On December 9, 2011, a group of scientists of the Institute of Volcanology and Seismology of the Far Eastern Department of the Russian Academy of Sciences was sent to the eruption area to assess the state of Kizimen and collect data for forecasting its future behaviour. The specialists have made a flight over the volcano in a helicopter, organised the work of the seismic station and surveillance cameras. The analysis of data obtained during the expedition is currently underway.

The Kizimen volcano is located in Shchapina graben, on the south-eastern edge of the Central Kamchatka Depression. The volcano is similar to Unzen in Japan in its characteristics. The north-western side of Kizimen volcano is cut by NE-SW-trending, westward-dipping normal faults, which form a series of cliffs. Kizimen volcano is one of the least understood active volcanoes in Kamchatka. It has the potential to produce a Mount St Helens style eruption. Tephrachronological data show several catastrophic eruptions in evolution of Kizimen volcano.

In 2011, eruptions continue at Kizimen volcano, Kamchatka with explosions and pyroclastic flows. Seismic activity is high, with volcanic tremor recorded. A hotspot was present over the volcano during the week up to January 7, which indicates a probable lava flow. On January 1, an ash plume extended 500 km SSW of the volcano and ashfall was recorded at Petropavlovsk-Kamchatsky, Yelizovo, Paratunka, Nalychevo and all Southern Kamchatka.
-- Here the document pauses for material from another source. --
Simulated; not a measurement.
{"material": "amorphous Sc₀.₈La₀.₂O₁.₀₉N₀.₂₇ on GaN", "family": "amorphous insulators on GaN and silicon carbide", "design": {"channel": "GaN", "host": "Sc", "guest": "La", "share": 0.2, "nitrogen": 0.2}, "what": "one periodic stack of amorphous Sc₀.₈La₀.₂O₁.₀₉N₀.₂₇ and GaN(0001), with two interfaces", "formula": "Ga120La9Sc37H18N134O57", "method": "Quenched from the melt with the learned potential PET-MAD, and partly relaxed in r²SCAN with the channel's inner planes held. The barriers use this stack's line-up, HSE06 edges for the channel, and dielectric-dependent PBE0 edges for the vibrating glass. The channel is two mirrored halves, whose backs are capped with hydrogen and face each other across a gap.", "check_against_measurements": {"summary": "Barriers for holes were compared with 18 photoemission values from three groups, mostly of simple oxides on GaN. A change of insulator within one group's values was 0.63 eV off, against 1.03 eV for predicting no change, but among the metal oxides alone it was hardly better than predicting no change. Barriers for electrons failed the same check (1.6 eV off, no better than no change), and oxynitrides, the interface's own dipole and the other properties are unchecked.", "properties": {"barrier for holes": {"bar": "missed, with an error in a change of 0.63 eV, where 0.5 was allowed and predicting no change gives 1.03", "least_change_taken_as_resolved": "0.65 eV"}}, "failed": {"barrier for electrons": "an error in a change of 1.63 eV, against a bar of 0.50 and 1.60 for predicting no change"}}, "known_limit": "Against 12 measured cases on GaN and SiC, ten of this method's conduction edges were within about 0.8 eV, as often high as low. MgO's was about 3 eV too low, and that of an oxide of Al and Ti 1.5 eV too high. So a change in the barrier for electrons between insulators was no better than predicting none.", "caveats": ["By our own rule, a cell is partly crystallised if its cations' strongest Bragg peak is over half a perfect crystal's. Glassy ones have 0.15 to 0.4 of it, and some lie between.", "The hybrid's gaps of these glasses can miss those of real films by about 2 eV either way. Silica's is 9.9 eV against a measured 8.9 (Afanas'ev and Stesmans, 2000), and MgO's barriers on GaN are 2.3 eV for holes and 0.1 for electrons, against a measured 1.2 and 2.8 (Supardan and colleagues, 2019)."], "quench_ps": 14.1, "partly_crystallised": false, "strongest_bragg_peak_of_the_cations": 0.28, "barriers_ev": {"electrons": 0.947, "holes": 0.083}, "r2scan_gap_at_one_k_point_ev": 1.686, "largest_force_left_ev_angstrom": 0.308, "structure_from_learned_potential": {"lattice_angstrom": [[9.567, 5.524, 0.0], [-9.567, 5.524, 0.0], [0.0, 0.0, 46.314]], "sites_fractional": [["Ga", 0.9998, 0.4995, 0.605], ["Ga", 0.1661, 0.8325, 0.6061], ["Ga", 0.9991, 0.0005, 0.6052], ["Ga", 0.165, 0.3308, 0.6055], ["Ga", 0.3326, 0.6651, 0.6071], ["Ga", 0.3314, 0.1657, 0.6058], ["Ga", 0.4981, 0.4994, 0.6074], ["Ga", 0.664, 0.8311, 0.6054], ["Ga", 0.4972, 0.9982, 0.6046], ["Ga", 0.6654, 0.3322, 0.6049], ["Ga", 0.8329, 0.665, 0.6043], ["Ga", 0.8323, 0.165, 0.605], ["N", 0.167, 0.6656, 0.5921], ["N", 0.3313, 0.9993, 0.5919], ["N", 0.1657, 0.1657, 0.5917], ["N", 0.3324, 0.4988, 0.5928], ["N", 0.4975, 0.8309, 0.5922], ["N", 0.4991, 0.334, 0.5923], ["N", 0.6642, 0.6643, 0.5923], ["N", 0.8305, 0.9981, 0.5916], ["N", 0.6652, 0.1651, 0.5918], ["N", 0.8327, 0.4982, 0.5915], ["N", 0.0, 0.8335, 0.592], ["N", 0.999, 0.3321, 0.5919], ["Ga", 0.1672, 0.6667, 0.5499], ["Ga", 0.3328, 0.9999, 0.5497], ["Ga", 0.1667, 0.1666, 0.5496], ["Ga", 0.3336, 0.5002, 0.5502], ["Ga", 0.4994, 0.8326, 0.5498], ["Ga", 0.4998, 0.3338, 0.55], ["Ga", 0.6658, 0.666, 0.5498], ["Ga", 0.8329, 0.9996, 0.5495], ["Ga", 0.6666, 0.1665, 0.5495], ["Ga", 0.8334, 0.4997, 0.5494], ["Ga", 0.0005, 0.8337, 0.5497], ["Ga", 0.0001, 0.3332, 0.5496], ["N", 0.0, 0.5, 0.5359], ["N", 0.1667, 0.8333, 0.5359], ["N", 0.0, 0.0, 0.5359], ["N", 0.1667, 0.3333, 0.5359], ["N", 0.3333,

On 5th January ash emissions extended over 500 km ENE of the volcano and ashfall was recorded in the Komandorsky Islands.

Several new fumaroles were formed at Kizimen in the middle of November 2010. A helicopter flight around the volcano on November 20, 2010 showed several new fumaroles at summit and south-western flank of the volcano. Activity of an old fumarole "Revuschaya" (which is known since 1960) at the north-eastern volcanic flank decreased. A small amount of ash was visible on south-western flank of the volcano. On December 5, 2010 ash emissions reached a distance of 838 km NE of the volcano. Seismic activity at the volcano began increasing in July 2009.

Seismic activity at Kizimen increased significantly from December 9, 2010. A hotspot appeared over the volcano from 01:10 UTC on December 10. A volcanic ash advisory reported emissions to 9000 ft on December 10.

Four tectonic earthquakes occurred at the volcano on March 1, 2004. The earthquakes were less than magnitude 3.7.

An eruption of Kizimen was observed by local hunters in 1928. The eruption was probably small, because no deposits from this event can be found at the base of the volcano. The eruption was accompanied by frequent earthquakes, and described as having “fire flames” in the crater and black smoke from a location where fumaroles are now located.